Cady touched upon something that is important in my opinion. The dojo environment is affected by who trains and how they act. Just the collective action of discouraging poor conduct in a dojo may be sufficient to change behavior. I am surprised when I speak with people who express the "I had it tough, so can the newbie" attitude. Or the "it's not my problem" attitude.
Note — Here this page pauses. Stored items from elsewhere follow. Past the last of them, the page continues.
DFT results

MnRh5Cu2 (I4/mmm) (+1.6% biaxial strain in the (100) plane, other dimensions held) was studied in HSEsol, where its calculated bandgap energy equals 0.00 eV. Within DD-r²SCANH, Be2S3Te2Zn3 (R3m, no. 160) (shear strain of +5.4% between the [0001] and [1-100] directions) is found to have a calculated bandgap energy of 1.92 eV. Within rev-vdW-DF2, CCuNO (Pm, no. 6) is found to have a mass per unit volume of 3.878 g/cm³, an avg. NN distance r_NN of 1.420 Å, a unit cell dimension a of 3.184 Å, a b lattice parameter of 5.360 Å, a cell length c of 5.389 Å and an interaxial angle β in the conventional cell of 100.6 °. Hg4ZnSeTe4 (R3m) (+1% uniaxial strain along [0001], other dimensions held) was studied in Stillinger-Weber (force field), where its energy difference ΔE with respect to the unstrained lattice equals 0.677 meV per atom and its uniaxial tensile stress (negative in compression) equals 0.689 GPa. Within rVV10, C6H6ClNO (P21, no. 4) is found to have a mean first-shell distance ⟨R⟩ for the Cl site of 1.751 Å. Within GGA-PBEsol, LiYbSe2 (lithium ytterbium selenide) (R-3m, no. 166) (remark: 4f levels left out) is found to have an orientationally averaged effective hole mass (harmonic average) of 0.608 m₀, a G_H of 30.83 GPa, a Hill-averaged Young's modulus of 76.08 GPa, an elastic stiffness c11 of 107.2 GPa and an elastic stiffness c12 of 27.84 GPa. Ag2CuNTe4 (I-4, no. 82) was studied in r²SCAN, where its formation energy per atom equals 0.31 eV atom⁻¹. ClOSb (P4/nmm, no. 129) was studied in PBEsol+SOC, where its calculated direct gap E_g,dir equals 2.521 eV. CaSnO3 (R-3) (+2.25% shear strain between [1-100] and [11-20]) was studied in HSE, where its strong-absorption edge at α = 10 × 10⁴ cm⁻¹ equals 5.410 eV, its optical reflectivity at a wavelength of 589 nm equals 8.826 %, its optical constant n at 589 nm equals 1.845, its absorption index k at 589 nm equals 0.000, its optical constant n at 193 nm equals 2.200 and its absorption index k at 193 nm equals 0.332. Within GGA-PBEsol, intermetallic Hf2NbAl (Cmcm, no. 63) is found to have a volume of 18.8 A^3/atom. Within HSE, intermetallic MnRh2Cu6 (C2/m, no. 12) is found to have a calculated bandgap energy of 0.00 eV. TaMnNi5Rh (Pmmm) (+1.6% uniaxial strain along [010]) was studied in LDA, where its total magnetic moment per atom equals 0.51 μB per atom. Within GGA-PBEsol, SnMnO4 (tin manganese oxide) (P21/c, no. 14) is found to have a highest spin magnetic moment among all atomic sites of 2.633 μB. Within GGA-PBEsol, KAlSe2 (potassium aluminum selenide) (I4/mcm, no. 140) is found to have a CBM effective mass of 0.21 m₀. Within HSE, In2ZrCl6 (indium zirconium chloride) (P-31m, no. 162) (P = 3 GPa) is found to have a calculated direct gap E_g,dir of 2.311 eV. Within PET-OMAD-S (machine-learned potential), intermetallic Ta3Pt4 (I4/mmm, no. 139) is found to have a formation energy per atom of -0.68 eV atom⁻¹. Heusler Co2MnSi (+1.6% biaxial strain parallel to (001), zero out-of-plane strain) was studied in WC, where its total magnetic moment per atom equals 1.25 μB per atom. Experiment gives unstrained Co2MnSi (Fm-3m) a saturation moment per atom of 1.27 μB (ground state). C4H10Se (P1, no. 1) was studied in HSE06+D3, where its volume equals 9.7 A^3/atom. PtHgF6 (R-3) was studied in TASK (remark: doubtful), where its orientationally averaged effective hole mass (harmonic average) equals 3.082 m₀. Within r²SCAN, intermetallic Mo3Pt3Co2 (Pmm2, no. 25) (shear strain of +4.5% between the [001] and [100] directions) is found to have a N(E) within ~0.2 eV of E_F of 0.782 states/eV per atom, a spin polarization near the Fermi level of -21.34 % and a highest spin magnetic moment among all atomic sites of 1.824 μB. Within GGA-PBEsol, AgS2Sb (Pnma, no. 62) (remark: doubtful) is found to have a CBM effective mass of 0.33 m₀. Sc2Fe2Ge3 (scandium iron germanide) (Cmcm, no. 63) was studied in HSE, where its total magnetic moment per atom equals 0.79 μB per atom. intermetallic Cr2RhPt (Cmmm, no. 65) (at the lattice parameters of V2RhPt) was studied in PBEsol+SOC, where its total magnetic moment per atom equals 0.27 μB per atom. Within HSE, intermetallic Mg3LaSc2 (P4/mmm, no. 123) is found to have a calculated bandgap energy of 0.00 eV.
When ordered Mg0.125Hg0.375Zn0.5S (Pm, monoclinic) (+2.25% uniaxial strain along [100]) is calculated with DFT-PBEsol, the volume is 22 Å³/atom.
We ran DFT-r2SCAN on Ni4In3Si3 (Pm) and found that its theoretical band gap is 0.0 eV.
We ran PBE+U on Ni6SrEu2As6 (Immm, orthorhombic) and found that its largest spin moment on one atom is 6.700 μB.
When CoCrF4 (Cmmm) is calculated with DFT-PBE, the density is 4.255 g/cm³, the mean distance to the nearest neighbour is 2.015 Å, the lattice constant a is 6.603 Å, the lattice constant b is 6.698 Å, the lattice constant c is 3.299 Å and the mean distance from the Cr site to its 6 nearest neighbours is 2.043 Å.
We ran DFT-PBE on ReHfS2Te2 (Imm2, orthorhombic) (+1% biaxial strain in the (001) plane) and found that its longest distance from Hf to its first shell of neighbours is 2.477 Å and its strain normal to the (001) plane is -1.112 %.
We ran DFT-PBE on Cd2SbBr (R-3m) and found that its volume is 29 Å³/atom.
We ran DFT (LDA) on a freestanding sheet of InS (on the lattice of InSe) and found that its lowest optical phonon at the zone centre (negative if imaginary) is 44.15 cm⁻¹.
When rock-salt YN (Fm-3m) is calculated with DFT-HSE06, the theoretical smallest direct gap is 1.581 eV. In experiments on it, the smallest direct gap is 1.45 eV (powder, optical absorption edge).
When rock-salt CsCl (Fm-3m) is calculated with GW (G0W0 from PBE), the theoretical band gap is 7.6 eV. As measured, CsCl (Pm-3m) has a band gap of 8.2 eV.
We ran PW91 on In4Au (Ccce, orthorhombic) (+3% shear strain between [001] and [010]) and found that its theoretical band gap is 0.0 eV.
When PtSnS3Se (P3m1, trigonal) (-2.4% biaxial strain in the (0001) plane) is calculated with GW (G0W0 from PBE), the theoretical band gap is 1.1 eV.
We ran PET-OMat-S (machine-learned potential) on ordered Mg0.25Zn0.75O (Pmm2, orthorhombic) (-1% biaxial strain in the (001) plane) and found that its volume is 12 Å³/atom.
We ran GLLB-SC on ordered Cd0.5Zn0.5SiO3 (R3, rhombohedral) (+3% biaxial strain in the (0001) plane) and found that its mean electron mass is 0.35 m_e.
We ran DFT-PBE on tetragonal Nb5Ge3 (-3% biaxial strain in the (110) plane) and found that its density of states within about 0.4 eV of the Fermi level is 0.445 states/eV per atom, its energy relative to the unstrained cell is 35.79 meV/atom and its mean in-plane stress, positive in tension is -11.57 GPa.
When a freestanding sheet of GaNaSSe is calculated with DFT-PBEsol (remark: doubtful), the work function is 5.1 eV.
We ran DFT-r2SCAN on FeLiNaF4 (Imma, orthorhombic) and found that its net moment is 0.6 μB/atom.
When WTeO3Se3 (Cmm2) (at 2 GPa) is calculated with DFT-PBE, the density of states within about 0.2 eV of the Fermi level is 0.621 states/eV per atom.
When ordered Hf0.25Ti0.75O2 (C222, orthorhombic) (-3% biaxial strain in the (001) plane, other dimensions held) is calculated with DFT-PBE, the theoretical smallest direct gap is 2.332 eV.
When SnInCu2Au2 (I4mm, tetragonal) is calculated with DFT-PBE, the volume is 19 Å³/atom.
We ran GFN1-xTB (tight binding) on alpha-Si3N4 (remark: doubtful) and found that its hole mass (harmonic mean over directions) is 2.505 m_e.
We ran r2SCAN+SOC on TaBe2 (Fd-3m, cubic) and found that its lowest optical phonon at the zone centre (negative if imaginary) is 177.8 cm⁻¹.
When CoScO3 perovskite (at 3 GPa) is calculated with DFT-PBEsol, the enthalpy relative to the P4mm structure is -444.5 meV/atom.
When Nb2SrC2 (P2/m, monoclinic) (+2% biaxial strain in the (010) plane) is calculated with DFT-r2SCAN, the lattice constant a is 5.131 Å, the lattice constant b is 3.229 Å, the lattice constant c is 5.919 Å, the density is 5.464 g/cm³, the mean distance to the nearest neighbour is 2.246 Å and the shortest distance from C to its first shell of neighbours is 2.031 Å.
When cubic MoBaO3 (+3% biaxial strain in the (110) plane) is calculated with DFT-PBEsol, the density is 6.997 g/cm³, the mean distance to the nearest neighbour is 2.173 Å, the shortest distance from Mo to its first shell of neighbours is 2.011 Å, the longest distance from Mo to its first shell of neighbours is 2.066 Å and the strain normal to the (110) plane is -2.508 %. Measurements on unstrained MoBaO3 (perovskite type, Pm-3m) find a density of 7.079 g/cm³ (X-ray cell volume).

Computed values

[HSE06] Cu2CoSiSe4 (No. 31) (remark: not the ground state): largest spin moment on one atom = 2.462 μB
[PET-OMAD-S (machine-learned potential)] ordered InP0.25As0.25Sb0.5 (No. 39): shear modulus (Hill average) = 21.63 GPa, Young's modulus (Hill average) = 56.49 GPa, highest zone-centre vibration of the computed cell = 294.5 cm⁻¹, energy relative to the I-42m order = -10.17 meV/atom, Poisson's ratio (Hill average) = 0.305, Vickers hardness (empirical estimate) = 3.267 GPa
[SevenNet-l3i5 (machine-learned potential)] PtRhNiAl3 (No. 99), -2.4% axial strain in the [110] direction: energy relative to the unstrained cell = 1.743 meV/atom, uniaxial stress, positive in tension = -1.701 GPa
[r2SCAN+D3(BJ)] Ag2SbInTe4 (No. 5) (remark: doubtful: it includes the strain energy of another functional's geometry): energy of formation = -0.10 eV/atom
[HSE06] FePdPtAu5 (Pmm2) (remark: not the ground state): volume = 16.5 Å³/atom
[PET-MAD-S 1.6+D3(BJ) (machine-learned potential)] SnGeS2Se2 (Cm), +1% biaxial strain in the (100) plane: energy relative to the unstrained cell = 2.195 meV/atom, mean in-plane stress, positive in tension = 1.524 GPa
[TASK] V2MoS4Se2 (No. 187): net moment = 0.22 μB/atom
[HSE06] ordered Cs0.5Rb0.5BrI2 (No. 166): volume = 46.6 Å³/atom
[PBEsol] RbIF (I4/mmm): elastic constant C33 = 68.56 GPa, elastic constant C44 = 1.66 GPa
[PBEsol] GeSi2O6 (No. 21): mean electron mass = 0.54 m_e
[r2SCAN] W2Mo2NbCrC6 (Cm), -3.6% biaxial strain in the (001) plane, other dimensions held (remark: doubtful): energy relative to the unstrained cell = 80.99 meV/atom
[r2SCAN+rVV10] Ni2Te (Cmcm): volume = 17.3 Å³/atom
[HSE06] ordered K0.5Rb2.5AgBr2 (No. 12): calculated smallest direct gap = 2.307 eV
[HSE06] ZrRhGa (No. 187): energy of formation = -0.90 eV/atom
[vdW-DF2] Ti12CO3N2 (No. 35), at 10 gigapascals: calculated band gap = 0.00 eV
[WC] SrCuO2 (No. 63): volume = 14.2 Å³/atom
[r2SCAN+rVV10] Hf2TaS2Se4 (No. 156), -1.6% axial strain in the [0001] direction: mean transverse strain = 0.063 %
[DSH] Kr (No. 194): calculated smallest direct gap = 12.47 eV; vs measured: Kr (solid, Fm-3m): band gap 11.6 eV (single crystal)
[RPA@PBEsol] OsRhPtNi (No. 47) (remark: doubtful: it includes the strain energy of another functional's geometry): energy of formation = 0.17 eV/atom
[PBEsol] RaCaScPO6 (No. 216): volume = 11.6 Å³/atom
[HSE06] SrWAs3 (C2/m): density of states within about 0.2 eV of the Fermi level = 0.270 states/eV per atom
[HSE06] Hf6CoSe2 (No. 189): elastic constant C33 = 240.1 GPa, elastic constant C44 = 97.51 GPa, Poisson's ratio (Hill average) = 0.255, longitudinal speed of sound in a polycrystal = 4.420 km/s, transverse speed of sound in a polycrystal = 2.535 km/s, elastic Debye temperature = 316.3 K
[HSE06] Cs2HgTe2 (No. 12): calculated band gap = 2.25 eV
[Stillinger-Weber (force field)] ordered HgS0.5Te0.5 (No. 160): volume = 29.0 Å³/atom
[PET-OMat-S (machine-learned potential)] LaEuTi2O6 (No. 123): volume = 12.3 Å³/atom
[HSE06] MgBe3Se4 (No. 215), (001) plane strained biaxially by +3%, remaining dimensions unchanged: calculated smallest direct gap = 3.576 eV, hole mass (harmonic mean over directions) = 0.478 m_e, energy relative to the unstrained cell = 16.29 meV/atom, mean in-plane stress, positive in tension = 4.295 GPa
[PBEsol] CuInSe2 (No. 166), (0001) plane strained biaxially by +3%, remaining dimensions unchanged: density of states within about 0.2 eV of the Fermi level = 0.543 states/eV per atom, mean Fermi velocity = 4.526 10⁵ m/s, energy relative to the unstrained cell = 18.93 meV/atom, mean in-plane stress, positive in tension = 4.739 GPa
[BEEF-vdW] Co5Al (No. 38), ferromagnetic: net moment = 1.14 μB/atom
[SevenNet-0 (machine-learned potential)] ordered IrSnSe0.5S0.5 (No. 7), (010) plane strained biaxially by +2.4%, remaining dimensions unchanged: energy relative to the unstrained cell = 16.17 meV/atom, mean in-plane stress, positive in tension = 5.112 GPa
[LDA] TlTeS (P21/c) (remark: doubtful: it includes the strain energy of another functional's geometry): energy of formation = -0.12 eV/atom
[r2SCAN] Rb2GeBr3Cl2I (No. 1) (remark: doubtful: it includes the strain energy of another functional's geometry): energy of formation = -1.38 eV/atom
[r2SCAN] BaSrHgGe (No. 131): density = 6.415 g/cm³, mean distance to the nearest neighbour = 3.473 Å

Amongst several dojos down here, we talk about the sensei effect. In your own dojo, students fly everywhere - sensei is magic. Then they visit another school... nobody falls. I think part of being sensei is understanding you are granted some power which get a little abused. Uke falling down that time that you didn't quite have kotegaeshi. Maybe uke pulling that punch that would've moused your eye. The ex-special forces looking at you as you explain to him the devastating neck lock that could kill if you only squeezed. I think it is not unfair to say sensei gets some do-overs because of her position in the dojo. No one is perfect.